EAST AFRICAN CENTRAL BANKS AGREE ON FOREX RESERVE RATIO

Bank of Tanzania.

East African Community partner states have reduced the stock of foreign exchange that central banks need to keep in a countdown to the ambitious launch of the East African dollar in less than a decade.
EAC central bank governors agreed during their Sectoral Council meeting in Nairobi two weeks ago that each country should all the time have enough dollars to buy 4.5 months’ worth of imports, yielding to pressure from Kenya, which felt the initial proposal of six months would hurt economies seeking to promote exports.
“We are going to the economic convergence stage of the Protocol on the East African Monetary Union (EAMU) and this is a comfortable rate that can be maintained by all the partner states,” said Eliazar Muga, senior assistant director of economic affairs at Kenya’s Ministry of East African Affairs, Commerce and Tourism.
Qualifying criteria
The money men have been searching for consensus on the qualifying criteria for the Monetary Union, which will culminate in the launch of a single currency.
Questions on the independence of central banks also hampered the ratification of the EAMU Protocol by some members, but the governors have now agreed that the monetary authorities will retain the national policy-making role.
The import cover, as the forex reserve is known, indicates how well an economy can pay its foreign trade partners for supplies, and influences the stability of the currency. If it is high, the currency tends to strengthen, making exports expensive and imports cheaper.
For East African economies, which are net importers, the challenge is to balance the interests of agricultural producers that rely on exports and other sectors of the economy that depend on imported oil, machinery and intermediate goods in industrial processes.
“A common dollar reserve will help the partners reach an indicative exchange rate among the region’s currencies, which would be applied in a monetary union,” said Jared Osoro, director of the Kenya Bankers Association Centre for Research on Financial Markets and Policy.
The agreement on the import cover is the second major step towards establishing the single currency after the governors agreed last year on establishing an East Africa Payment System that is already operational. However, other convergence criteria, such as inflation, fiscal deficits and debt to GDP ratios are still under discussion.
The payment system and the single currency are expected to reduce the cost of currency conversion across the region and eliminate risks to cross-border investments that arise from volatility in exchange rates.
The EAC partners had for two years differed on the regional Monetary Policy Committee requirement that each country should have enough hard currency to cover at least six months of imports.

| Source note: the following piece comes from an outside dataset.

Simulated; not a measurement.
{"formula": "C16H24Br2O8", "space_group": "P-1", "property": "Bader charges", "method": {"name": "r²SCAN+rVV10, with Bader's analysis of the density", "program": "our DFT code", "known_error": "In our tests on over 100 crystals, our DFT code's and VASP's mean charges of an element differed by 0.01 e in the median, and by about 0.3 e at most, in perchlorates, where our DFT code's match a calculation with all the electrons."}, "notes": ["Sites are numbered by element in the order of the structure's list, and are given only where an element's atoms differ by 0.05 e or more.", "A Bader charge is not an oxidation state: in a salt it's usually smaller, and in an alloy it also counts how the atoms share the space.", "Our own script averages the atoms' charges, and gives any maximum of the density on a bond between two like atoms of a non-metal or metalloid to those atoms.", "The remaining notes are on the crystal's structure and ground state.", "In a crystal of molecules, the gap in r²SCAN+rVV10 was typically 35 to 45% narrower than by G₀W₀ in our tests."], "values": {"mean_charges_e": {"C": 0.4, "H": 0.13, "O": -1.2, "Br": -0.03}, "charges_of_unlike_sites_e": {"C1": -0.06, "C2": 0.03, "C3": 0.69, "C4": -0.02, "C5": 1.7, "C6": 0.0, "C7": 0.4, "C8": 0.5, "H1": 0.01, "H2": 0.01, "H3": 0.03, "H4": 0.03, "H5": 0.06, "H6": 0.02, "H7": 0.05, "H8": 0.63, "H9": 0.66, "H10": 0.02, "H11": 0.06, "H12": 0.03, "O1": -1.14, "O2": -1.23, "O3": -1.24, "O4": -1.19}, "mean_basin_volumes_Å3": {"C": 8.3, "H": 5.9, "O": 15.8, "Br": 32.7}}, "structure": {"cell": {"a": 7.581, "b": 7.99, "c": 8.943, "alpha": 115.59, "beta": 97.42, "gamma": 98.96}, "sites": [["C", "2i", 0.073, 0.0355, 0.1638], ["C", "2i", 0.099, 0.0851, 0.9215], ["C", "2i", 0.1765, 0.1222, 0.0868], ["C", "2i", 0.1649, 0.5933, 0.3673], ["C", "2i", 0.2071, 0.1863, 0.8436], ["C", "2i", 0.2783, 0.6877, 0.9614], ["C", "2i", 0.2992, 0.4903, 0.8514], ["C", "2i", 0.3642, 0.6858, 0.4539], ["H", "2i", 0.0819, 0.6979, 0.4116], ["H", "2i", 0.1148, 0.4756, 0.3943], ["H", "2i", 0.1341, 0.691, 0.9444], ["H", "2i", 0.1473, 0.5376, 0.2299], ["H", "2i", 0.2426, 0.4409, 0.7169], ["H", "2i", 0.3337, 0.7332, 0.0955], ["H", "2i", 0.3517, 0.788, 0.9255], ["H", "2i", 0.3482, 0.8849, 0.6762], ["H", "2i", 0.4201, 0.2209, 0.2472], ["H", "2i", 0.4177, 0.7966, 0.4193], ["H", "2i", 0.4406, 0.477, 0.8664], ["H", "2i", 0.4473, 0.5806, 0.4166], ["O", "2i", 0.1939, 0.3653, 0.9057], ["O", "2i", 0.2968, 0.1149, 0.7392], ["O", "2i", 0.3431, 0.2398, 0.1584], ["O", "2i", 0.3906, 0.7667, 0.6354], ["Br", "2i", 0.1732, 0.0774, 0.3852]], "relaxed_in": "r²SCAN+rVV10", "starting_structure": "a measured one from the Crystallography Open Database"}, "ground_state": {"method": "r²SCAN+rVV10", "program": "our DFT code", "energy_above_hull_meV_per_atom": 201, "magnetic_order": "none"}, "notes_on_the_results": {"notes": ["The remaining notes are on the crystal's structure and ground state.", "Its volume ends 6% smaller than in the measured structure from which it began. The calculation leaves out thermal and zero-point expansion."]}, "run_times": {"this_property": ["Our DFT code, r²SCAN+rVV10 single point with Bader charges (50 atoms, 96 k-points): 33 s on 16 vCPUs (AMD EPYC)."]}}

Kenya had initially pushed for a four-month import cover for each country while Uganda and Tanzania wanted an import cover of not less than six months.
Levels of reserves
Currently, Kenya has enough forex reserves to cover 4.6 months and Tanzania 4.4 months worth of imports, the same level as Uganda.
The International Monetary Fund requires that the reserves be either in dollars or gold but the EAC has settled on the dollar because it is already widely accepted as the indicator exchange rates in the region, including Rwanda and Burundi where the franc is the national currency.
Kenya, Uganda and Tanzania have shillings as their national currency.
Mr Osoro said ordinarily, bigger economies like Kenya would have lower import covers but the EAC benchmark had been arrived at with regard to the combined economy of the five East Africa partner states.
IMF requirements
A Monetary Policy Committee statement released 10 days ago showed that the Central Bank of Kenya had foreign exchange reserves of $7.1 billion or an equivalent of 4.64 months of import cover at the end of last month.
The build up from $6.377 billion equivalent to 4.21 months of import cover at the beginning of September 2014 was attributed to utilisation of the proceeds of the $2 billion sovereign bond floated by the government in June.
“This level of foreign exchange reserves is considered adequate to cushion the foreign exchange market against short-term shocks,” CBK Governor Njuguna Ndung’u said on November 4 when announcing that the Central Bank Rate will remain at 8.5 per cent.
The Bank of Uganda (BoU) said recently that it had forex reserves equivalent to 4.4 months of imports, the highest level since the 2008 global financial crisis.
“The stock of Uganda’s foreign exchange reserves at the end of February 2014 amounted to $3.276 billion, which is an increase from $2.046 billion at the end of November 2013,” the executive director of research at BoU, Dr Adam Mugume, told the Daily Monitor in an interview.
Tanzania’s foreign exchange reserves reached $4.53 billion in the year to August, which was about 4.4 months of import cover, slightly lower than $4.56 billion a year ago.
The International Monetary Fund requires developing countries to have foreign exchange reserve that can cover at least three months of imports.